The year was 1999, it was September, and I had made my long awaited journey to Sydney, Australia to see my great friend. He had moved there about 5 or six years before. I was excited to see him, hang out, sample Australian culture, see Sydney, and, since I was in the area, I wanted to pop along to Hillsong Church to experience things there. Hillsong had been churning out some pretty amazing worship songs over the preceding decade or so and I wanted to know what it was like on a week by week basis there.
One of the Sunday’s of my trip rolled around and I made my pilgrimage to Hillsong. The experience of the worship service itself was nothing extraordinary. It all seemed to come and go again as any normal service I had known or experienced. In fact, I don’t think i could tell you one single detail about the service if you were to ask me. There is, however, one thing that I do remember quite vividly: my experience of leaving church that day. I do not know for sure if we were herded intentionally through the church store on the way out that day, but I do not remember any other options being available to me as an exit (of course there must have been other exits in the relatively modern building that we were worshipping in!) As I filed my way through the store on my way out of worship I can remember feeling quite disgusted by what appeared to be a focus on merchandising more than anything else. The cash registers were ringing again and again. Quite honestly I felt disheartened by the whole thing. I had come all this way to experience something which i thought was holy, blessed by God, and uniquely making a difference for the Kingdom, and my only lasting memory was one of ringing cash registers and a culture of Christian merchandising. Historians tell us that Martin Luther, when he made his pilgrimage to Rome, was going there with the similar starry-eyed thoughts about what he would see there. Martin Luther was bitterly disappointed in what he found in Rome, and I was bitterly disappointed in what I found in Hillsong, Australia.
I wonder if the table-turning, trader-chasing Jesus also felt that similar disappointment. Whatever emotion and motive was behind Jesus’ Temple outburst – you and I as readers must understand that Christ’s act of rebellion in the Temple Courts was just about the most hell raising act of social disobedience that anyone could have done at the the time. In Jerusalem, for the 1st century Jewish community, the Temple was the centerpiece of EVERY aspect of life: religion and worship, politics, local trade, community celebration, community mourning. There was no more an important place in the life of the community – this fact cannot be understated – and Jesus came in there and literally turned the place upside down!
Why did he do it?
What was so wrong with the Temple scene?
Why does John put it here at the beginning of his gospel when Matthew, Mark & Luke leave the same story to the end sections of their gospels?
What does it all mean for you and me, the readers, as we take this next step in John’s gospel telling journey?
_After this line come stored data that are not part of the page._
Values estimated by a neural network for real and hypothetical materials

ML phosphorene/TaSe2
functional: ML-r2SCAN+rVV10
unrelaxed interfacial cleavage energy: 0.3 J m⁻²

(01-111)-oriented Sb8Te3 surface (space group R-3m)
functional: ML-RPBE
CO adsorption energy (RPBE): 0.0 eV

YPt3 on AlP(110)
functional: ML-r2SCAN
energy per unit interface area: 0.3 J m⁻²

Bi4Ta3IO16 (space group P1), (-111) surface, from the bulk band edges
functional: ML-r2SCAN
ionisation energy: 6.6 eV

W–B–P metallic glass (68 at.% W, 30 at.% B and 2 at.% P)
functional: ML-r2SCAN
remark: a learned potential made the glass; the modulus is about 15% above a fully relaxed glass's
Young's modulus of elasticity: 282 GPa

MgSb2Sr2 (space group Cmc21)
functional: ML-r2SCAN+rVV10
electron effective mass m*: 0.3 m_0

BKO2 (space group R-3m), neutral missing potassium atom, K-rich
functional: ML-r2SCAN
E_form: 4.9 eV

As2BaMn2 (space group I4/mmm), neutral missing barium atom, Ba-rich
functional: ML-r2SCAN
E_form: 3.8 eV

amorphous Hf72Zr20Y8 oxide
functional: ML-r2SCAN with HSE06's shift
remark: a learned potential made the glass; this method failed a lab check
estimated Tauc band gap: 5.3 eV

Fr2LiPS4 (space group Fddd)
functional: ML-r2SCAN+rVV10
effective mass of holes: 2.5 m_0

Al3Fe4Ge2Mn3Pd4 (space group Im-3m)
functional: ML-r2SCAN
formation enthalpy: -0.3 eV per atom

a-SiZrBOx (Si:Zr:B = 73:16:11)
functional: ML-r2SCAN+rVV10
remark: a learned potential made the glass
ρ: 2.6 g/cc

Output of a DFT surrogate for real and hypothetical materials (not calculations).

Calculations on monolayer arsenene on Ga(010) with ML-r²SCAN+rVV10 with HSE06 band edges (remark: this method failed a lab check) yield a Schottky barrier Φ_n of 0.7 eV.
Surrogate-model predictions for possibly hypothetical materials (not first-principles results):

Calculations on the (121) surface of HfNiSi [Pnma] with ML-r²SCAN yield a surface energy of 2.28 J/m².

Calculations on ZrVZn4 [P4/mmm, tetragonal] with ML-r²SCAN yield a shear modulus of 51 GPa.

Calculations on TiN(001) on CaMoO4(001) (scheelite structure) with ML-r2SCAN+rVV10 (remark: this method failed a lab check) yield a work of separation of 0.91 J/m².

With ML-r2SCAN with HSE06 band edges, we obtain for a native Li interstitial (Li_i) in Li6NCl3 [Ibca, orthorhombic] (in the growth that favours it most) (remark: further charges may be stable) a formation energy with Fermi level in mid gap of -0.39 eV.

Calculations on the (10-16) surface of CsPaAs2 [P63/mmc, hexagonal] with ML-r²SCAN yield an ionization potential of 3.21 eV.

Calculations on the junction between InxAl1−xAs (x = 0.25) and AlxGa1−xSb (x = 0.875), (001) orientation, at the in-plane lattice constant of GaSb with ML-HSE06 with spin–orbit coupling (remark: this method failed a lab check) yield a hole barrier from the first layer into the second of -0.42 eV.

With ML-r²SCAN, we obtain for the (Si_Cr + Cr_Si) defect complex in Gd4Cr4SiO20 [C2/m, monoclinic] (charge: 0) an energy to exchange two nearby atoms of 1.24 eV.

Calculations on amorphous Si0.44Al0.34B0.22O1.72 with ML-r2SCAN+rVV10 (remark: a learned potential made the glass) yield a formation energy of -2.92 eV/atom.

Calculations on Pd3Zn2 [P4/mbm, tetragonal] with ML-r²SCAN yield a resistivity at 300 K of 5.9 μΩ cm.

With ML-HSE, we obtain for Sc7P8O24 [Pm, monoclinic] a predicted band gap of 0.72 eV.

With ML-r2SCAN, quasi-harmonic to first order, we obtain for PaInC2 [P4/nmm, tetragonal] a mean linear thermal expansion at 300 K by r2SCAN of 9.5 10⁻⁶/K.

Calculations on MnNbVSe4 [C2/m] with ML-r²SCAN yield an energy of formation of -0.98 eV per atom.

Calculations on Pm-3m RuAl(100) on R-3m Bi2Te2Se(0001) with ML-r2SCAN+rVV10 (remark: this method failed a lab check) yield a work of separation of 2.81 J/m².

Calculations on Hf2MoIr [Fm-3m, cubic] with ML-r²SCAN yield a bulk modulus of 204 GPa.

Calculations on the junction between AlxGa1−xAs (x = 0.1875) and AlxGa1−xAs (x = 0.4375), (001) orientation, at the in-plane lattice constant of GaP with ML-HSE06 with spin–orbit coupling (remark: this method failed a lab check) yield a hole barrier from the first layer into the second of 0.15 eV.

With ML-HSE, we obtain for Sr2Be2Bi4Se9S [P212121, orthorhombic] an electronic permittivity of 9.3.

Calculations on LaNi5Sn [P63/mmc] with ML-r²SCAN yield a shear modulus of 48.3 GPa.

Calculations on CaBa2Ni8Rh [R-3m] with ML-r²SCAN yield an energy of formation of -0.01 eV per atom.

With an ML model of the study of a defect (r2SCAN, against HSE06's band edges), we obtain for interstitial Cl (Cl_i) in CdZnSi2P4 [I-4, tetragonal] (remark: further charges may be stable) a defect's formation energy in mid-gap, under the growth that favours it of 3.71 eV.

Calculations on the junction between Al0.75Ga0.25As0.6875Sb0.3125 and GaAs1−xSbx (x = 0.625), (001) orientation, at the in-plane lattice constant of InP with ML-HSE06 with spin–orbit coupling (remark: this method failed a lab check) yield a hole barrier from the first layer into the second of -0.56 eV.

Calculations on trigonal SiTe2(0001) grown on rhombohedral Al4C3(0001) with ML-r2SCAN+rVV10 (remark: this method failed a lab check) yield a work of separation of 0.47 J/m².

Calculations on ML SnS2 in contact with Sb(01-12) with ML-r2SCAN+rVV10 yield a unrelaxed work of separation of 0.34 J/m².

With ML-r2SCAN with hybrid band edges, we obtain for 4H-SiC with an a-AlO0.33N0.78 overlayer (remark: a learned potential made the glass; this method failed a lab check) an electron barrier of 0.34 eV.

Calculations on the (121) surface of Pb3SnTe4 [Pmm2, orthorhombic] with ML-r2SCAN+rVV10 yield a surface energy of 0.36 J/m².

crystal; space group; system; functional; formation energy [eV]
hexagonal Nb3Ni10Si2Sn5; P6_3/mmc; Vac_Ni× defect, Ni-rich conditions; ML-PBEsol; 0.64
orthorhombic CoMnSi; Pnma; Vac_Co× defect, Co-rich conditions; ML-r2SCAN; 1.74
monoclinic GeRhY2; P2_1/m; Vac_Y× defect, Y-rich conditions; ML-r2SCAN; 3.36
orthorhombic scandium oxide; Pbca; Vac_O× defect, O-rich conditions; ML-r2SCAN; 6.74
orthorhombic antimony telluride; Pnma; Vac_Sb× defect, Sb-rich conditions; ML-r2SCAN+rVV10; 1.24
tetragonal CdSe4SnTl2; I-42m; Vac_Se× defect, Se-rich conditions; ML-r2SCAN+rVV10; 1.64
cubic Cu3Mg; Pm-3m; Vac_Cu× defect, Cu-rich conditions; ML-r2SCAN; 0.79
Na2Ni2Si2O7; P-31m; neutral O vacancy, O-rich; ML-r2SCAN+U; 6.00
monoclinic PSeTe2Y4; P2/m; Vac_Te× defect, Te-rich conditions; ML-r2SCAN+rVV10; 4.07
orthorhombic As2CaPd5; Immm; Vac_Ca× defect, Ca-rich conditions; ML-r2SCAN; 3.70
orthorhombic GeHf3N4O2; Ibca; Vac_N× defect, N-rich conditions; ML-r2SCAN; 3.06
orthorhombic Co2GeNSr; Cmcm; Vac_Ge× defect, Ge-rich conditions; ML-r2SCAN; 2.81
Properties predicted by machine learning for real and hypothetical materials.

amorphous 44.4GeO₂–38.6SrO–17Al₂O₃ (mol%); ML-r²SCAN+rVV10 (remark: a learned potential made the glass); E_form: -2.68 eV atom⁻¹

## intermetallic ZrMn₅Al₇ (space group Imm2)
ML-r²SCAN results
estimated band gap E_g: 0.00 eV

## Cd solute in Au at 600 K
ML-r²SCAN results
grain boundary segregation free energy: -0.23 eV

## aluminum phosphate (0001) (P3₁21) on hafnium oxide (010) (Pbca)
ML-r2SCAN+rVV10 results
remark: this method failed a lab check
work of separation: 2.43 J/m²

## Mg₂HfRh₅B₂ (magnesium hafnium rhodium boride) (space group P4/mbm)
ML-r²SCAN results
room-temperature resistivity: 15.5 μΩ·cm

## non-crystalline Zr₀.₅₁La₀.₂₅Ta₀.₂₄O₁.₉₉₅
ML-r2SCAN+rVV10 results
remark: a learned potential made the glass
mass density ρ_m: 6.41 g/cm³

## amorphous SiO₂/HfO₂ with a mixed-oxide dipole layer (75% Sr, 25% In)
ML-r²SCAN results
remark: a learned potential made the glass; this method failed a lab check; the HfO2 is largely crystalline
shift in threshold voltage: -0.985 V

## RbMnIBr₂ (space group Pmm2)
ML-r2SCAN+U+rVV10 results
effective hole mass: 2.15 m₀

## intermetallic Mo₂Sc (space group P6₃/mmc), neutral Mo vacancy defect, Mo-rich
ML-r²SCAN results
E_form: 2.56 eV

## a-B₁₅Fe₈₀Mo₅
ML-r²SCAN results
remark: a learned potential made the glass; the modulus is about 15% above a fully relaxed glass's
elastic modulus: 164 GPa

## LiZn₂CoMn₂O₈ (space group C222₁)
ML-r2SCAN+U, with HSE06's ε∞ results
ε(0): 11.7

## Sm₂PtB₃ (samarium platinum boride) (space group P6/mmm), (202̄1) surface plane
ML-r²SCAN results
work function φ: 3.10 eV

## rhenium/beryllium telluride (001) contact
ML-r²SCAN results
interfacial energy: 1.97 J/m²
Tl(0001) on TaB(101) / ML-r²SCAN+rVV10 / film–substrate separation: 2.17 Å
Ir(001) on Ta2Si(101) / ML-r²SCAN+rVV10 / film–substrate separation: 1.74 Å
Pt3Sn(111) on N-terminated Ta2N(−12−11) / ML-r²SCAN+rVV10 / film–substrate separation: 1.55 Å
Au(001) on ScN(001) (rock salt structure) / ML-r²SCAN+rVV10 / film–substrate separation: 2.48 Å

Estimates from a network trained on simulations for known or invented materials (not simulated directly):

Calculations on the (311̄) face of RaTa₂O₆ (C2/c, no. 15) (from the bulk band edges) with ML-r²SCAN yield an ionization energy of 6.74 eV.
Calculations on the (212) surface of SrAl2O4 (Pnma) (from the bulk band edges) with ML-HSE yield an ionization energy of 7.07 eV.
With ML-HSE, we obtain for the (001) surface of HfF4 (P21/c) (from the bulk band edges) an ionization energy of 12.06 eV.
Calculations on the (001) surface of NaMg2ClO6 (P21/c) (from the bulk band edges) with ML-r²SCAN yield an ionization energy of 5.84 eV.
With ML-HSE, we obtain for the (010) face of Ca₅Sn₂Sb₆ (Pbam, no. 55) (from the bulk band edges) an ionization energy of 2.97 eV.
Calculations on the (111̄) face of HfSi₂O₆ (C2/c, no. 15) (from the bulk band edges) with ML-HSE yield an ionization energy of 9.65 eV.
With ML-r²SCAN, we obtain for the (112) face of Ba₂CuWO₆ (I4/mmm, no. 139) (from the bulk band edges) an ionization energy of 5.88 eV.
Calculations on the (110) face of BaRaPaInO₆ (Fm3̄m, no. 225) (from the bulk band edges) with ML-HSE yield an ionization energy of 6.50 eV.
Calculations on the (112) surface of Mg31Ga2Ge2Se20S16 (P-4m2) (from the bulk band edges) with ML-HSE yield an ionization energy of 5.02 eV.
Calculations on the (10-1) surface of Pb3O(OH)2Cl2 (C2/m) (from the bulk band edges) with ML-r²SCAN yield an ionization energy of 6.17 eV.
Calculations on the (210) face of KH₂AlO₃ (Pna2₁, no. 33) (from the bulk band edges) with ML-HSE yield an ionization energy of 7.09 eV.
With ML-HSE, we obtain for the (101̄) face of CaCd₁₀Te₇Se₄ (C2, no. 5) (from the bulk band edges) an ionization energy of 5.92 eV.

Task: estimate the ML-r2SCAN and r2SCAN+rVV10 result for ordered Ba0.5Sr1.5Zn4PN3 (space group Pmm2).
Answer: static relative permittivity 21.2

Task: estimate the ML-r2SCAN result for the Ir(B) alloy at 450 K.
Answer: Gibbs energy of GB segregation -1.70 eV

Q: What does ML-r2SCAN give for CaGd2O4 (space group Pm) (temp. 300 K)?
A: The monoisotopic lattice thermal conductivity is 2.54 W/m·K.

Task: estimate the ML-r2SCAN+rVV10 with HSE06 band edges result for the ZrS3 (001)/BaTe3 (101) heterojunction.
Answer: valence-band offset (film minus the substrate) -1.37 eV

Q: What does ML-r2SCAN give for the MgPd2Sb(105) surface (space group I4/mmm)?
A: The workfunction is 4.26 eV.

Task: estimate the ML-r2SCAN+rVV10 with HSE06 band edges result for monolayer MoSSe (Se side down) on Nb(100) (remark: this method failed a lab check).
Answer: n-type SBH 0.82 eV

Q: What does ML-HSE06 give for RaMg5O6 (space group C2/m)?
A: The predicted band gap Eg is 4.37 eV.

Q: What does ML-r2SCAN give for the ordered Ba0.75Ca0.25F2(112) surface (space group I4/mmm) (from the bulk band edges)?
A: The valence band maximum below the vacuum level is 7.85 eV.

Surrogate-model predictions for possibly hypothetical materials (not first-principles results)

Q: What does ML-r2SCAN meta-GGA give for TeO (space group P2₁2₁2₁, orthorhombic)?
A: The hole Fröhlich coupling constant is 1.77.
formula	functional	remark	energy of formation ΔE_f [eV/atom]
amorphous P66Mg34 oxynitride with 39% N	ML-r2SCAN+rVV10	a learned potential made the glass	-1.95
non-crystalline Hf0.73Ga0.27O1.865	ML-r2SCAN+rVV10	a learned potential made the glass	-3.32
a-Al36Mo42W22	ML-r2SCAN	a learned potential made the glass	0.10
non-crystalline Ta0.82Lu0.18O2.32	ML-r2SCAN+rVV10	a learned potential made the glass	-3.16
non-crystalline Ta0.71Nb0.2La0.09O2.41	ML-r2SCAN+rVV10	a learned potential made the glass	-3.06
non-crystalline Ge27S53Te20	ML-r2SCAN+rVV10	a learned potential made the glass	-0.18
non-crystalline Si0.77La0.23OxNy (N/(N+O) = 0.07)	ML-r2SCAN+rVV10	a learned potential made the glass	-3.01
non-crystalline Sc0.52Si0.48O1.74	ML-r2SCAN+rVV10	a learned potential made the glass	-3.36
non-crystalline Zr0.85Ba0.15O1.85	ML-r2SCAN+rVV10	a learned potential made the glass	-3.63
non-crystalline Sn0.54Al0.19Ga0.15In0.12O1.77	ML-r2SCAN+rVV10	a learned potential made the glass	-2.03
non-crystalline As9Te91	ML-r2SCAN+rVV10	a learned potential made the glass	0.14
non-crystalline Ge20O41Si24Te15	ML-r2SCAN+rVV10	a learned potential made the glass	-1.45
non-crystalline Al0.94Ca0.06O1.47	ML-r2SCAN+rVV10	a learned potential made the glass	-3.24
amorphous Al55Zn22B15P8 oxide	ML-r2SCAN+rVV10	a learned potential made the glass	-2.74
non-crystalline Li0.35Zn0.33Si0.32O1.145	ML-r2SCAN+rVV10	a learned potential made the glass	-2.39
amorphous Si58Zn31Mg11 oxynitride with 23% N	ML-r2SCAN+rVV10	a learned potential made the glass	-2.20
amorphous Ta75Y21Si4 oxide	ML-r2SCAN+rVV10	a learned potential made the glass	-3.20
non-crystalline Si0.92Zr0.08OxNy (N/(N+O) = 0.42)	ML-r2SCAN+rVV10	a learned potential made the glass	-2.11
non-crystalline Si0.55Mg0.24Sr0.21O1.55	ML-r2SCAN+rVV10	a learned potential made the glass	-3.10
amorphous As35Te41Sn24	ML-r2SCAN+rVV10	a learned potential made the glass	0.03
amorphous Hf56Zr27Si17 oxide	ML-r2SCAN+rVV10	a learned potential made the glass	-3.57
non-crystalline Ta0.7Y0.23Sr0.07O2.165	ML-r2SCAN+rVV10	a learned potential made the glass	-3.25
non-crystalline As51Ge11Sb11Te27	ML-r2SCAN+rVV10	a learned potential made the glass	0.09
non-crystalline La0.61Ta0.22Si0.17O1.805	ML-r2SCAN+rVV10	a learned potential made the glass	-3.52
non-crystalline Si0.52B0.48 (2.513 g/cc)	ML-r2SCAN+rVV10	a learned potential made the glass	0.29
amorphous Sb54S31Te15	ML-r2SCAN+rVV10	a learned potential made the glass	-0.05
amorphous C36H36Si28 at 2.325 g/cm³	ML-r2SCAN+rVV10	a learned potential made the glass	0.01
non-crystalline Ge43Sb30Se27	ML-r2SCAN+rVV10	a learned potential made the glass	0.02
non-crystalline Y0.7Hf0.23Zr0.07OxNy (N/(N+O) = 0.39)	ML-r2SCAN+rVV10	a learned potential made the glass	-2.94
amorphous Si64Al21Zr15 oxynitride with 50% N	ML-r2SCAN+rVV10	a learned potential made the glass	-2.09
non-crystalline Ag9Te86W5	ML-r2SCAN+rVV10	a learned potential made the glass	0.10
amorphous N54H30Si9O7 at 1.690 g/cm³	ML-r2SCAN+rVV10	a learned potential made the glass	-0.58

## ScMgCu₄Al₂ (space group P4/mmm)
ML-r2SCAN results
spectral position of the reflectivity minimum: 439 nm

## Mg₃ZrCu₈ (space group R3)
ML-r2SCAN results
spectral position of the reflectivity minimum: 490 nm

## Au₂NiAg (space group P4/mmm)
ML-r2SCAN results
spectral position of the reflectivity minimum: 497 nm

## ordered Ba₀.₅Sr₀.₅LiSiNi₃ (space group Amm2)
ML-r2SCAN+rVV10 results
spectral position of the reflectivity minimum: 479 nm

## CoRh₂Ir (space group Cm)
ML-r2SCAN results
spectral position of the reflectivity minimum: 495 nm

## MnRh2Zn (space group Fm-3m)
ML-r2SCAN results
spectral position of the reflectivity minimum: 448 nm

## Ca₂CuZn₃Ga₄ (space group P-4m2)
ML-r2SCAN results
spectral position of the reflectivity minimum: 464 nm

## V₅Fe₄Pd (space group P4/mmm)
ML-r2SCAN results
spectral position of the reflectivity minimum: 505 nm

## Ca₂C (space group Fd-3m)
ML-r2SCAN results
spectral position of the reflectivity minimum: 423 nm

## SrAu4Ga8Si (space group P4mm)
ML-r2SCAN results
spectral position of the reflectivity minimum: 606 nm

## Y2IrZnO (space group Imm2)
ML-r2SCAN results
spectral position of the reflectivity minimum: 490 nm

## SrLa₃Mg₈Sn₃Ge (space group P3m1)
ML-r2SCAN results
spectral position of the reflectivity minimum: 541 nm

## SrLa₂YIr (space group P4/mmm)
ML-r2SCAN results
spectral position of the reflectivity minimum: 498 nm

## La3IrCr3Sn2 (space group P-62m)
ML-r2SCAN results
spectral position of the reflectivity minimum: 510 nm

## ordered Sr₃Mg₀.₅Zn₀.₅ (space group I4/mmm)
ML-r2SCAN results
spectral position of the reflectivity minimum: 440 nm

## La₂Ir₃ZnAl₄ (space group P-4m2)
ML-r2SCAN results
spectral position of the reflectivity minimum: 589 nm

{"formula": "amorphous Li-Si-O-N (cation ratio Li:Si = 62:38, N/(N+O) = 0.22)", "xc": "ML-r2SCAN", "remark": "a learned potential made the glass", "low-frequency dielectric constant": 7.40}
{"formula": "SrSc4Au5", "sg": "P4/mmm", "xc": "ML-r2SCAN", "estimated electronic band gap [eV]": 0.00}
{"formula": "In4Fe3Ni8Pd21Au28 (11-20)", "sg": "R-3m, no. 166", "xc": "ML-PBEsol", "WF [eV]": 5.00}
{"formula": "amorphous HfMgGeOx (Hf:Mg:Ge = 75:16:9)", "xc": "ML-r²SCAN+rVV10", "remark": "a learned potential made the glass", "energy of formation ΔEf [eV per atom]": -3.46}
Crystal & Space group & System & Method & Remark & Result \\
\hline
Bi4Fe2O9 & P4/mmm & - & ML-r²SCAN+U & - & formation enthalpy -1.42 eV per atom \\
Ca2Cu2TeSF2 & P4mm & - & ML-r2SCAN & - & hole eff. mass 0.81 m0 \\
Fm-3m Pt(100) on Cmcm DyCl3(001) & - & - & ML-r²SCAN+rVV10 with HSE06 band edges & this method failed a lab check; 4f levels left out & Schottky barrier Φ$_{n}$ 1.29 eV \\
zinc orthogermanate (Zn$_{2}$GeO$_{4}$) & C2/m, no. 12 & (1 1 $\bar{1}$)-oriented surface & ML-r2SCAN & - & IP 6.63 eV \\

Compound & Space group & System & Theory & Surface formation energy [J m⁻²] \\
\hline
TaNbMnB$_{4}$ & Imm2 & (110) slab & ML-GGA-PBEsol & 3.0 \\
Rb$_{3}$BS$_{3}$ & P2$_{1}$/c & (001) slab & ML-r2SCAN+rVV10 & 0.3 \\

Estimates, from a fitted model

Each compound, then its ML-estimated elastic constant c44 [GPa]
SrLiF3, 50
LaTlS2, 21.1
Cd0.6Hg0.4S, 14.8
Mn2Cu3Ni, 77
Cr2O8Zr, 33.9
Fe0.5Mn0.5, 140
RbHfZn13, 40.5
W0.3Y0.7, 31.4
Rb6Na2MnW6H24O36, 13.0
Zn3Ge, 22.3
Fe0.99Mg0.01PO3 (space group R-3c), 48.0
Na0.92Rb0.08Br (space group Fm-3m), 9.1
Be12Ru, 145
CaF3K, 20.5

Task: estimate the ML-r2SCAN+rVV10 with HSE06 band edges result for silicon substituting for gallium (Si_Ga) in CdGa4Sb4Se (space group R3m, rhombohedral) (defect formation energy minimized over growth conditions) (remark: further charges may be stable).
Answer: defect formation energy at mid-gap 0.57 eV

Q: What does ML-DFT (PBEsol) give for Ba2La3Si7 (space group P-62m, hexagonal)?
A: The estimated band gap is 0.00 eV.

Q: What does ML-r2SCAN+rVV10 give for a film of Li(100) (Im-3m) on TaMoN(001) (P4/nmm) (remark: this method failed a lab check)?
A: The interfacial work of separation is 1.57 J m⁻².

Task: estimate the ML-r2SCAN meta-GGA result for NaScZr2Se6 (space group P-31m, trigonal).
Answer: G 18.1 GPa

Task: estimate the ML-r2SCAN meta-GGA result for a neutral vacant antimony site (Va_Sb) in Hf2Pt9Sb (space group P4/mmm, tetragonal) (antimony chemical potential at its upper limit).
Answer: defect formation energy 0.12 eV

Q: What does ML-r2SCAN with HSE06 band edges give for RhSn2 on top of CdTe(001) (remark: this method failed a lab check)?
A: The Schottky barrier to the conduction band is 0.39 eV.

Task: estimate the ML-HSE06 hybrid DFT result for LaSc3Bi4B8O24 (space group P-1, triclinic).
Answer: optical dielectric constant 3.84

Task: estimate the ML-r2SCAN+rVV10 result for a film of RbLuO2(0001) (R-3m) on InPS4(100) (I-4) (remark: this method failed a lab check).
Answer: interfacial work of separation 0.33 J m⁻²

Q: What does ML-DFT (PBEsol) give for Ni4GeBiPPd4 (space group R3m)?
A: The intrinsic resistivity at 300 K is 20.5 uOhm cm.

Task: estimate the ML-r2SCAN+rVV10 result for a film of PdGe(011) (Pnma) on ZrNi3(10-10) (P63/mmc) (remark: this method failed a lab check).
Answer: interfacial work of separation 3.50 J m⁻²

Q: What does ML-r2SCAN, quasi-harmonic to first order give for Y4MnGa12 (space group Im-3m, cubic)?
A: The αV/3 at 300 K (r2SCAN) is 16.6 10⁻⁶/K.

Task: estimate the ML-r2SCAN meta-GGA result for Ti3Mn2V4Ge2 (space group R3m, rhombohedral).
Answer: intrinsic resistivity at 300 K 89 uOhm cm

Task: estimate the ML-r2SCAN+rVV10 with HSE06 band edges result for monolayer ZrNCl on ZrC(100) (remark: this method failed a lab check).
Answer: Schottky barrier to the conduction band 0.05 eV

Q: What does ML-r2SCAN meta-GGA give for SrVCu2Pt3 (space group Pmm2, orthorhombic)?
A: The estimated band gap is 0.00 eV.

Task: estimate the ML-r2SCAN meta-GGA result for Sc2MnPdC (space group P4/mmm, tetragonal).
Answer: intraband plasma frequency 3.49 eV

Q: What does ML-r2SCAN+rVV10 give for amorphous Ga54Se24Sn22 oxide (remark: a learned potential made the glass)?
A: The volumetric mass density is 5.30 g/cm³.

Within ML-r2SCAN+rVV10, the Pnma SrRuO3(010)/Pnma Co2Si(100) interface (remark: this method failed a lab check) is found to have a separation work of 4.2 J/m^2. Within ML-r2SCAN, La2Ga2Ge [Cmcm] is found to have a shear modulus μ of 47 GPa.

Like I mentioned in my comments yesterday, John is building a story which will include signs and hints along the way regarding what the whole story ultimately points to. In the story of the miracle in Cana, the big point was around transformation – that Jesus can substantially transform one thing into a complete new thing. If the first half of the chapter is about transformation then this second half of chapter two is about the power behind such a transformation – the power of resurrection through which dead things are raised to life.
When Jesus is asked for a sign proving his authority to rebel and act in the manner in which he did, his response was to tell them to tear the Temple down and he would rebuild it in three days. Of course, Jesus was not referring to the literal rebuilding of the bricks and mortar which formed the Temple, rather he was referring or pointing to his own resurrection. John is dropping in another sign post for his readers here: The light who has come into the world; the Chosen one of God who can transform water into wine has come to do a new thing among God’s people and all of humanity. The old ways must come to an end (destruction of the Temple); they must die their death in order for this new work of God to rise up in to life. The Temple has become a market place more than anything else. The activity taking place there is so far removed from what the Temple was set up to be (the place where heaven meets earth, where God is present for the people) that things must change. This is the reason that Jesus is overturning tables and chasing out traders. Jesus has come to bring light to all the world and in a place where people have taken the very symbol of God’s activity among them and turned it into a market place, Jesus’ task is impossible. Tables must be turned. Traders must be chased out. The old ways must die so that the new work of God can rise to life.
John is pointing to this simple fact: the transformative power, which Jesus displayed at Cana, is only possible through death and resurrection. Old ways must die in order for new ways to rise to life.
In your life, what old ways must die in order for the new work of God to take place?